_Document segment_.
Malaysia's ruling party has suspended a senior official who had asked for a deeper investigation into allegations of corruption at the country's state investment fund and is also investigating a website that reported on the scandal, The Wall Street Journal reported.

The ruling United Malays National Organization (UMNO) suspended Muhyiddin Yassin, a deputy party president, citing his failure to support Prime Minister Najib Razak, The WSJ reported. Muhyiddin had previously been fired by Najib from his position as deputy prime minister.

"If we want to see Malaysia return to a respected country in which the people can live a more prosperous life, we need to be prepared to demand change," Muhyiddin said in a statement on Saturday, according to The WSJ.

In addition, the government is also proposing changes to Malaysian laws that would allow caning and life imprisonment for journalists and others found guilty of receiving leaked documents, the newspaper said.

_Work required_.
Going by the article on Malaysia's ruling party, what position had Muhyiddin Yassin held before Najib fired him from it? Please answer in a few words.

_Data below_.
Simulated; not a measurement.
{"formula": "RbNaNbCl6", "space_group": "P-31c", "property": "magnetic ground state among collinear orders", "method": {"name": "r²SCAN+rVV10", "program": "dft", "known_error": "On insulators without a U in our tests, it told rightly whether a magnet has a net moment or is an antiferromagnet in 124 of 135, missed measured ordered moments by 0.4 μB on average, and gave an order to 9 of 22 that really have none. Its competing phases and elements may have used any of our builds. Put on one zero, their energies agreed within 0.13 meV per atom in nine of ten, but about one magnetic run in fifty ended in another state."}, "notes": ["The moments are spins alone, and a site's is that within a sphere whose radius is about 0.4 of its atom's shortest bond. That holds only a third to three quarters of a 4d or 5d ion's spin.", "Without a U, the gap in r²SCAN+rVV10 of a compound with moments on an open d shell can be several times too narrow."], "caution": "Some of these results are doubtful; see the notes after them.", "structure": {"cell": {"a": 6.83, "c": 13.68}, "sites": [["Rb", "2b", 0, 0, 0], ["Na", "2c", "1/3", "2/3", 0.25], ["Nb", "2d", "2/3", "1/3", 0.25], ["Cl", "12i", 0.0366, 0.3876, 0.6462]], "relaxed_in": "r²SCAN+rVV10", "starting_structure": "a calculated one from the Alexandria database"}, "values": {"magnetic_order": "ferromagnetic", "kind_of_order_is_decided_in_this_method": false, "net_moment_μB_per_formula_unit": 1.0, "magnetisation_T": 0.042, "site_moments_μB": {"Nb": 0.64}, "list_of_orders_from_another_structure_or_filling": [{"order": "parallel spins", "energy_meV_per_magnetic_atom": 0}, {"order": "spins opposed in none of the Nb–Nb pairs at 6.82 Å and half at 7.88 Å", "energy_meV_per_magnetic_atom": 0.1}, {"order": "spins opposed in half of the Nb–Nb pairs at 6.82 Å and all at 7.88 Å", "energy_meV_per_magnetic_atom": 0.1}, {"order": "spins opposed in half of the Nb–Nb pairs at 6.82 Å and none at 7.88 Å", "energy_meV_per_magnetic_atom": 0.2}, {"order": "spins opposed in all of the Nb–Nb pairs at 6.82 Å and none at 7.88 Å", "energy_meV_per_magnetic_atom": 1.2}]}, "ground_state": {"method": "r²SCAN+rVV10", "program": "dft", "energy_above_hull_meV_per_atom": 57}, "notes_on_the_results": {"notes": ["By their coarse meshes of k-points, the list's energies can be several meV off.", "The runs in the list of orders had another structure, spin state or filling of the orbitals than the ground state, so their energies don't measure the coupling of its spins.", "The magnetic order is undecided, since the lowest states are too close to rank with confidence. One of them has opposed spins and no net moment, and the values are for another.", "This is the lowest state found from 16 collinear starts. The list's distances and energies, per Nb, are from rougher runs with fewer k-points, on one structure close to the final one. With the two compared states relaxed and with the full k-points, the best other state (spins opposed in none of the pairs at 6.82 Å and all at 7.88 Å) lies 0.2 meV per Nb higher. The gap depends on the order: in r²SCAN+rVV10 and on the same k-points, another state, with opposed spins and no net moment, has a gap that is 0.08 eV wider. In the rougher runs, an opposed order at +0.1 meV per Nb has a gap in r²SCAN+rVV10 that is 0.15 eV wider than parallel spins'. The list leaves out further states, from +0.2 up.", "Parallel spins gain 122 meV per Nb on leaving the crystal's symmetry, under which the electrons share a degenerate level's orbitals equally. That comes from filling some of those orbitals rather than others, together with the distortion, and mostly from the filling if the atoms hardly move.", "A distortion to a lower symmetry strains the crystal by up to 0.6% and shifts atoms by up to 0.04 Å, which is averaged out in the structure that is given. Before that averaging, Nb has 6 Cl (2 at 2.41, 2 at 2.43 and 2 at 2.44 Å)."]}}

_Answer area_.
Deputy prime minister